Text excerpt:
Re: @DoFn.Setup not called

Posted by Jacob Marble <jm...@kochava.com>.
I also notice that stateful DoFn's seem to only be instantiated once in
Dataflow, but multiple instances do end up being created in the direct
runner. Is there a story behind that?

Jacob

On Fri, Nov 17, 2017 at 7:22 PM, Jacob Marble <jm...@kochava.com> wrote:

> Noticing some related and unexpected differences between batch and
> streaming pipelines.
>
> Why does a stateful DoFn behave like GroupByKey (no data output until all
> data input is complete) in a batch pipeline, but not in a streaming
> pipeline? It looks like BatchStatefulParDoOverrides has something to do
> with it, but I can't figure out why, or how to work around it.
>
> In this current project:
> 1) read 500 million elements
> 2) very slow stateful DoFn (rate limited API calls)
> 3) write results
>
> To complete step 1 in a reasonable time, multiple workers are required,
> but Dataflow's autoscaling doesn't reduce the worker quantity when step 1
> completes. Since step 2 doesn't speed up with more workers, it would be
> best if it could start as soon as step 1 starts. This way, the job
> completes faster and uses fewer resources.

Prompt: According to the text excerpt on @DoFn.Setup, how many elements are read in step 1 of the current project?

Available data:
Output of a DFT surrogate:

Calculations on Ge2 N6 Na4 Sr3 [C2/m] (at 300 K) with ML-r2SCAN yield a lattice thermal conductivity without isotope scattering of 2.0 W/(m·K).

Problem solution: 500 million elements